No. 102 / project of 147 on the ladder

Data-side write buffer with forwarding

introduces — core-local translated store buffer; store-buffer counters; reproducible BusyBox corruption case

harden statelast run2026-05-05
signoff
  • DRCNOT RUN
  • LVSNOT RUN
  • antennaNOT RUN

P102 tried to add the next obvious data-side piece: a one-entry store buffer inside the core, after translation and next to the D-cache.

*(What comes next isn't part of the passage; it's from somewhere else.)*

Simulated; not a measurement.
{"series": "Adsorption of the compounds MH3 on fluorinated monoclinic HfO₂(-111), with 18.3 F per nm²", "what_changes": "the central atom M", "about": "These values are gathered from the members' own records, and the series may have further members that aren't given here. A pair of members is compared in the methods that have both. The methods disagree on it if two put it in opposite orders, each by more than any stated margin, and it's otherwise too close to tell if one is within that margin. Signs are counted likewise. A percentage is null where the mean size is within the margin. Agreement between methods doesn't show that they're right.", "quantities": [{"quantity": "adsorption energy, in eV", "methods_and_checks": ["Plane-wave PAW DFT, with one adsorbate in a periodic slab's cell. A learned potential proposed the poses, r²SCAN+rVV10 relaxed the best, and the other functionals took its lowest structure, which they relaxed again on metals and left as it was elsewhere, so another form may be lower in them. Each value is for the lowest structure found in which the adsorbate stays whole, counted from the clean slab and the free adsorbate, and is negative for binding. A member that reacted in every start has no such value, and is missing. Reactions weren't searched for and no barrier was calculated, so a member with no remark on a lower product may be only metastable too. Members can also differ in their cell, as each one's coverage shows, and unlike surfaces in their slab's thickness and in how fully they're ended."], "members": [{"member": "BH3", "note": "0.8 per nm²; H bonded to the surface's Hf at 2.04 Å; counted from a metastable form of the clean slab; counted from the monomer, though its vapour can be largely dimers; its class is unchecked against measurements", "r²SCAN+rVV10": -0.82, "rev-vdW-DF2": -0.67, "RPBE-D3": -0.48, "HSE06-D3": -0.82, "ωB97M-V": -0.76}, {"member": "PH3", "note": "0.8 per nm²; P bonded to the surface's Hf at 2.94 Å, with 1 Hf–F bond of the slab opened; counted from a metastable form of the clean slab; its class is unchecked against measurements", "r²SCAN+rVV10": -0.68, "rev-vdW-DF2": -0.54, "RPBE-D3": -0.42, "HSE06-D3": -0.8, "ωB97M-V": -0.66}, {"member": "AsH3", "note": "0.8 per nm²; As bonded to the surface's Hf at 3.07 Å, with 1 Hf–F bond of the slab opened; counted from a metastable form of the clean slab; its class is unchecked against measurements", "r²SCAN+rVV10": -0.53, "rev-vdW-DF2": -0.38, "RPBE-D3": -0.31, "HSE06-D3": -0.68, "ωB97M-V": -0.54}], "agreement": {"margin": 0.05, "all methods": {"on_each_member's_sign": {"agree": 3, "disagree": 0}, "on_each_pair's_order": {"agree": 2, "disagree": 0, "too_close_to_tell": 1}}, "rev-vdW-DF2 against r²SCAN+rVV10": {"on_each_member's_sign": {"agree": 3, "disagree": 0}, "on_each_pair's_order": {"agree": 3, "disagree": 0}, "mean_difference": 0.147, "mean_absolute_difference_as_percent_of_the_mean_size": 21.7, "mean_absolute_difference_in_changes_between_members_as_percent_of_their_mean_size": 3.4}, "RPBE-D3 against r²SCAN+rVV10": {"on_each_member's_sign": {"agree": 3, "disagree": 0}, "on_each_pair's_order": {"agree": 3, "disagree": 0}, "mean_difference": 0.273, "mean_absolute_difference_as_percent_of_the_mean_size": 40.4, "mean_absolute_difference_in_changes_between_members_as_percent_of_their_mean_size": 41.4}, "HSE06-D3 against r²SCAN+rVV10": {"on_each_member's_sign": {"agree": 3, "disagree": 0}, "on_each_pair's_order": {"agree": 2, "disagree": 0, "too_close_to_tell": 1}, "mean_difference": -0.09, "mean_absolute_difference_as_percent_of_the_mean_size": 13.3, "mean_absolute_difference_in_changes_between_members_as_percent_of_their_mean_size": 51.7}, "ωB97M-V against r²SCAN+rVV10": {"on_each_member's_sign": {"agree": 3, "disagree": 0}, "on_each_pair's_order": {"agree": 3, "disagree": 0}, "mean_difference": 0.0233, "mean_absolute_difference_as_percent_of_the_mean_size": 4.4, "mean_absolute_difference_in_changes_between_members_as_percent_of_their_mean_size": 24.1}}}]}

It did not pass. That is the point of this page.

Result

checkresult
Verilator buildPASS
Linux reaches first printkPASS
Linux reaches /initPASS
BusyBox shell promptFAIL
Hardened layoutNOT RUN

The failing run reaches BusyBox as PID 1, then panics:

Run /init as init process
init[1]: unhandled signal 11 code 0x1 at 0xffffff88 in busybox[a9d42,10000+117000]
epc : 000b9d42
badaddr: ffffff88 cause: 0000000d
Kernel panic - not syncing: Attempted to kill init

At 0x000b9d42, BusyBox is doing:

lw a4,-120(s0)

The trap dump has s0 = 0, so the bad address is exactly 0 - 120 = 0xffffff88.

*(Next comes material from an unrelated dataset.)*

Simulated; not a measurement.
{"formula": "Ba2Cu2SbO6", "space_group": "C2/m", "property": "electric field gradients and quadrupole couplings", "method": {"name": "r²SCAN+U (U = 3 eV on Cu)", "program": "dft", "known_error": "In our tests on 74 crystals, none a known magnet or with a U, 83 quadrupole couplings lay typically 10% from the measured ones, but small ones can be far off, and in four salts with nearly degenerate d orbitals Fe's Mössbauer splittings were mostly 1.6 to 3 times too large."}, "notes": ["The gradients are for atoms at rest. Vzz is the tensor's principal value of largest size. A coupling is the size of eQVzz/h, for the isotope's tabulated quadrupole moment Q (Stone, IAEA, INDC(NDS)-0833, 2021). A site's number counts its element's sites in the structure's order.", "Spin–orbit coupling is left out, which can move the gradients at and beside Sb. In our tests it moved some heavy elements' by next to nothing, and Bi's in Bi₂Se₃ by over half.", "The gradients are those of the magnetic state, whose order, uneven filling of the orbitals or slight distortion can give a site a gradient or an asymmetry that the structure's symmetry forbids. Where it makes a site's atoms differ, the largest is given. An NQR line leaves out the hyperfine field of that order, which would split it.", "The remaining notes are on the crystal's structure and ground state.", "r²SCAN+U can choose the wrong magnetic order, or give one to a crystal that really has none.", "With a U, an order of the d orbitals can distort a crystal far more than it really does."], "caution": "Some of these results are doubtful; see the notes after them.", "structure": {"cell": {"a": 10.343, "b": 5.808, "c": 6.253, "beta": 120.5}, "sites": [["Ba", "4i", 0.222, 0, 0.6885], ["Cu", "4i", 0.4305, 0, 0.2552], ["Sb", "2a", 0, 0, 0], ["O", "4i", 0.2199, 0, 0.1296], ["O", "8j", 0.0393, 0.2325, 0.2637]], "relaxed_in": "r²SCAN+U (U = 3 eV on Cu)", "starting_structure": "a calculated one from the Alexandria database"}, "values": {"sites": {"Ba": {"Vzz_1e21_V_per_m2": -2.74, "asymmetry": 0.51, "isotope": "137Ba", "quadrupole_coupling_size_MHz": 15.6, "highest_NQR_line_MHz": 8.15}, "Cu": {"Vzz_1e21_V_per_m2": 7.03, "asymmetry": 0.32, "Vzz_axis": "at 79° to its shortest bond (to O)", "isotope": "63Cu", "quadrupole_coupling_size_MHz": 37.4, "highest_NQR_line_MHz": 19.0}, "Sb": {"Vzz_1e21_V_per_m2": -2.04, "asymmetry": 0.51, "isotope": "121Sb", "quadrupole_coupling_size_MHz": 26.8, "highest_NQR_line_MHz": 7.68}, "O1": {"Vzz_1e21_V_per_m2": 10.2, "asymmetry": 0.25, "isotope": "17O", "quadrupole_coupling_size_MHz": 6.32, "highest_NQR_line_MHz": 1.87}, "O2": {"Vzz_1e21_V_per_m2": 9.28, "asymmetry": 0.4, "isotope": "17O", "quadrupole_coupling_size_MHz": 5.74, "highest_NQR_line_MHz": 1.67}}}, "ground_state": {"method": "r²SCAN+U", "program": "dft", "energy_above_hull_meV_per_atom": 69, "magnetic_order": "ferromagnetic", "kind_of_order_is_decided_in_this_method": false}, "notes_on_the_results": {"notes": ["By Löwdin's projections, Cu's d orbitals hold 9.57 electrons, and dxy + dx²−y² − (dxz + dyz)/2 − dz² is −0.22, with z along the axis of Vzz. These counts move charge from anions to cations, so they compare only between sites with like neighbours, and to about 0.03 electron. A positive imbalance makes Vzz more positive, but uneven p orbitals, which aren't counted, often outweigh it.", "At Ba, Sb, O1 and O2, a coarser mesh of k-points may change the gradient by up to a quarter, or by 0.04 × 10²¹ V/m² where it is small.", "The remaining notes are on the crystal's structure and ground state.", "The crystal's relaxation moved far from the starting structure.", "The crystal's relaxation began in space group R-3m with 11 atoms in the primitive cell, and didn't keep that symmetry.", "The magnetic order is undecided, since the lowest states are too close to rank with confidence.", "The electrons with a U may settle in several states, and this is the lowest that a search found in this cell.", "The ground state's Fermi level lies about 0.3 eV above a gap of about 0.4 eV, with 1 electron between them for every 11 atoms, and about 0.4 eV below a gap of about 0.8 eV, with 1 hole between them for every 11 atoms.", "The crystal comes out as a metal with its U, which suits insulators: a U favours moments, and an order of charges or orbitals that would open a gap can be missed."]}, "run_times": {"this_property": ["r²SCAN+U single point with electric field gradients, 2 runs (11 atoms, spin-polarised): 39 s (560 k-points) and 69 s (1,210 k-points) on 16 vCPUs (AMD EPYC).", "r²SCAN+U single point (11 atoms, 560 k-points, spin-polarised): 47 s on 16 vCPUs (AMD EPYC).", "Together these used 41 vCPU-minutes."]}}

Store-Buffer Counters At Failure

countervalue
post-load cycles to stop118,576,193
Linux version milestone628,210
/init milestone117,349,113
kernel panic milestone118,576,336
accepted stores79
drained stores79
forwards0
valid cycles79
full-wait cycles0
order-wait cycles0
drain stalls0

That is a small, crisp failure. Only 79 user-mode stores enter the buffer before BusyBox loses a frame/base register.

What We Tried

The first version let early M-mode stores use the buffer. That broke the stage-0 handoff and parked the core at PC zero.

The second version drained before privilege boundaries and satp, but still allowed translated S-mode kernel stores. Linux reached the kernel mapping, then parked before the first printk.

The third version limited acceptance to translated user-mode aligned SW. Linux booted and launched /init, but BusyBox faulted before the prompt.

The final conservative version drains before the next fetch and invalidates D-cache state instead of publishing buffered store data optimistically. The same BusyBox fault remains.

Why This Matters

This is the right kind of failure for the architecture arc. A store buffer is not just a queue. It has to define precise visibility against:

  • later loads
  • fetch and prefetch fast paths
  • timer interrupts
  • synchronous traps
  • ecall and privilege return
  • satp and sfence.vma
  • D-cache fill/update policy

P102 proves the current core does not yet have that contract cleanly enough. The next step should be a trace rung, not another speculative performance feature.

Next

P103 did the focused debug rung. It found that P102 cleared the store buffer on mem_ready even when prefetch, not the buffered store, had won the memory grant. The repaired contract is request plus store grant plus ready, and the BusyBox shell smoke passes again.